WHAT IS EXPECTED: According to the web page on the top product category by transactions, which column is the partition?

[[ EXERCISE TEXT open ]]

# Top Product Category by Transactions

> Organic purchases, no marketing nudge. Which category wins?

Canonical URL: <https://datadriven.io/problems/top_product_category_by_transactions>

Domain: SQL · Difficulty: medium · Seniority: L4

## Problem

Which product category had the highest transaction volume in 2026? Return the category name and transaction count. If there's a tie, include all tied categories.

## Worked solution and explanation

### Why this problem exists in real interviews

This is the canonical fact-to-dimension lookup. `transactions` carries `product_id`; the attribute you actually want (`category`) lives one hop away on `products`. The interviewer is checking that you reach for a JOIN + GROUP BY on the dim attribute (not on the FK), and that you handle ties without hand-waving. 100M rows on one side, 30K on the other: shapes the plan you describe out loud.

---

### Break down the requirements

#### Step 1: Filter the fact first

Apply `WHERE strftime('%Y', t.transaction_date) = '2026'` on `transactions` before joining. Partition is `transaction_date`, so this is the only clause that matters for cost.

#### Step 2: Join to the dim

`JOIN products p ON t.product_id = p.product_id`. INNER is fine if you trust referential integrity. The join exists only to pull `p.category` onto each row.

#### Step 3: Aggregate on the attribute

`GROUP BY p.category`, `COUNT(*) AS transaction_count`. Grouping on the dim attribute (not `product_id`) is the whole point: same category, many products, one bucket.

[[ EXERCISE TEXT closed ]]
[[ GIVEN MATERIAL open ]]

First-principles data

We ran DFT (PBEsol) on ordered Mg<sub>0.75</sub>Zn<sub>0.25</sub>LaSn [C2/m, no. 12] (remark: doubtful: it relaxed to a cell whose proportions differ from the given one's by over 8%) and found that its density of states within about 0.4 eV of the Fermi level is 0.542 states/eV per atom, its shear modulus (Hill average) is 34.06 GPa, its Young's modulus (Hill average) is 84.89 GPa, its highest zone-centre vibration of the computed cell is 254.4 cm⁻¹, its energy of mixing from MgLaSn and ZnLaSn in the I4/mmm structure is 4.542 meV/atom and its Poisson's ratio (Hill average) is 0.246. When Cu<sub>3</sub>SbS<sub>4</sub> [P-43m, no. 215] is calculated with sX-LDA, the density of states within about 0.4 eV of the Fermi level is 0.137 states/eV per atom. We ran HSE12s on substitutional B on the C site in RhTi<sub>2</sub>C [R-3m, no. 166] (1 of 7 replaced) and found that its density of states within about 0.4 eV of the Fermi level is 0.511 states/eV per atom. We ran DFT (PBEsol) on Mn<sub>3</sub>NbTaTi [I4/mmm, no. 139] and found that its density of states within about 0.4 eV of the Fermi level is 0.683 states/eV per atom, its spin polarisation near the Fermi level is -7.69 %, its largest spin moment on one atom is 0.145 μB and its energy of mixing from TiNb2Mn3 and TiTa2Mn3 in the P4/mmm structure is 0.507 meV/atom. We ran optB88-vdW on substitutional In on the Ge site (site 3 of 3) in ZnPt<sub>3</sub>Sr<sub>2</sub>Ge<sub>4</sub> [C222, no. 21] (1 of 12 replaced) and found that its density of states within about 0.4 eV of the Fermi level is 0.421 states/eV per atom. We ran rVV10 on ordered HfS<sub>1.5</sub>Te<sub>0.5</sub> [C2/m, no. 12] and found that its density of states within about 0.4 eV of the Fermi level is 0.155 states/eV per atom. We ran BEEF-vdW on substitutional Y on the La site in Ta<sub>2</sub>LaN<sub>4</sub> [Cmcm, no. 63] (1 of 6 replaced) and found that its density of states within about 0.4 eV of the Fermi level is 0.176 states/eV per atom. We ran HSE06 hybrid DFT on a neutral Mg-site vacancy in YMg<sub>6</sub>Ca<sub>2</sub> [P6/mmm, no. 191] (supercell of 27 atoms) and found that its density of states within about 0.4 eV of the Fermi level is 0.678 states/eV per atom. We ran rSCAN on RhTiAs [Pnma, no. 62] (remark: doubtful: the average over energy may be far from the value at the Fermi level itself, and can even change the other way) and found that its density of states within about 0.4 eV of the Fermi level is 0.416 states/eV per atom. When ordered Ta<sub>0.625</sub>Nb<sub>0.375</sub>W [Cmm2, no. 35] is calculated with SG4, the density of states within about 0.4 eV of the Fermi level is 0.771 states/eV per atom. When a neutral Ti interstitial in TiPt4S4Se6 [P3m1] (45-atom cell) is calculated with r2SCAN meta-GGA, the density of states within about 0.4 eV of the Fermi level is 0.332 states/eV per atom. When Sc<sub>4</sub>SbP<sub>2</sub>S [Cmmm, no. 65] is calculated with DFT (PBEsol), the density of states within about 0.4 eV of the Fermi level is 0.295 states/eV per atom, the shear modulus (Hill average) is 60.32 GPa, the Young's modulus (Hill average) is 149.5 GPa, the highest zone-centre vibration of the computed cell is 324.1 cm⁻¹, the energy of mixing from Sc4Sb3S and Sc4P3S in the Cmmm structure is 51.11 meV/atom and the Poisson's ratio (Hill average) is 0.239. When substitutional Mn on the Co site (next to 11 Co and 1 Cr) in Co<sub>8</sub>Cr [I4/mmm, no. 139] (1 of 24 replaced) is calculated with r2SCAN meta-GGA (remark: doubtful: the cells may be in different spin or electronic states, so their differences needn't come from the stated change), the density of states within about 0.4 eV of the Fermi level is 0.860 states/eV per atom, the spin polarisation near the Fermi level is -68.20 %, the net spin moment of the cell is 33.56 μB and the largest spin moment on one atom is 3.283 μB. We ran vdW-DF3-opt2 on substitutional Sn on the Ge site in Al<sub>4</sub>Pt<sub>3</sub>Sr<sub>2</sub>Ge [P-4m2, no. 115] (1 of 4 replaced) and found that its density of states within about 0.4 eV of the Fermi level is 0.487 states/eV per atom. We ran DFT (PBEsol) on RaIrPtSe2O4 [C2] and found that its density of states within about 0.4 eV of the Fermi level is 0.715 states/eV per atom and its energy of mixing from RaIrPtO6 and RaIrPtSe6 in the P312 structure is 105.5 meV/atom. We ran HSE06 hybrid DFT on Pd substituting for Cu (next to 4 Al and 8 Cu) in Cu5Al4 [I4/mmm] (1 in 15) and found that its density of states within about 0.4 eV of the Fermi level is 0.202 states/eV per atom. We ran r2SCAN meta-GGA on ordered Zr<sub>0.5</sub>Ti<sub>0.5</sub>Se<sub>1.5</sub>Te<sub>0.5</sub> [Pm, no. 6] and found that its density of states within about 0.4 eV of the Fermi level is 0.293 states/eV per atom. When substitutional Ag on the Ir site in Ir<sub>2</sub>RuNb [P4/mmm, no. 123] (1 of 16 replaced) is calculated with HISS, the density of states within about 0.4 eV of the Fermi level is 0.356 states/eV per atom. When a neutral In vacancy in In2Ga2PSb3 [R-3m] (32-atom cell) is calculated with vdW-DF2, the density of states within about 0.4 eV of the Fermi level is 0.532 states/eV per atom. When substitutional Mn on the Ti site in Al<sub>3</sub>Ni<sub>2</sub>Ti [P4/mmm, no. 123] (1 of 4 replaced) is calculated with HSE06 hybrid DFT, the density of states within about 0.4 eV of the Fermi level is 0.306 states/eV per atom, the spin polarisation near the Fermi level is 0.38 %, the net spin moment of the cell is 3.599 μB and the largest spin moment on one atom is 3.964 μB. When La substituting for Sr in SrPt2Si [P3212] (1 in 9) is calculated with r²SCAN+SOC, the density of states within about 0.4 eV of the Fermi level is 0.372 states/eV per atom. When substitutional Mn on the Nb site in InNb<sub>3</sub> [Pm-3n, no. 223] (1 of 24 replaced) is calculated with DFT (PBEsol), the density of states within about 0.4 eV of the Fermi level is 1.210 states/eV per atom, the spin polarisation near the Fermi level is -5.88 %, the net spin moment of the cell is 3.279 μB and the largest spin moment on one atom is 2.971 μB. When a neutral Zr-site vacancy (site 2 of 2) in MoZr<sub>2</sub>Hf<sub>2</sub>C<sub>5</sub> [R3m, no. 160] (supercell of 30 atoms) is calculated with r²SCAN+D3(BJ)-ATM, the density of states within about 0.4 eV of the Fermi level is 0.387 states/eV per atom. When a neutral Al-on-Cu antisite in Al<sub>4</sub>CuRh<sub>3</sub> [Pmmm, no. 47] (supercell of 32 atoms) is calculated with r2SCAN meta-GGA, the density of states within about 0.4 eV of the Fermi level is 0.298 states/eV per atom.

[[ GIVEN MATERIAL closed ]]

EXERCISE ANSWER: `transaction_date`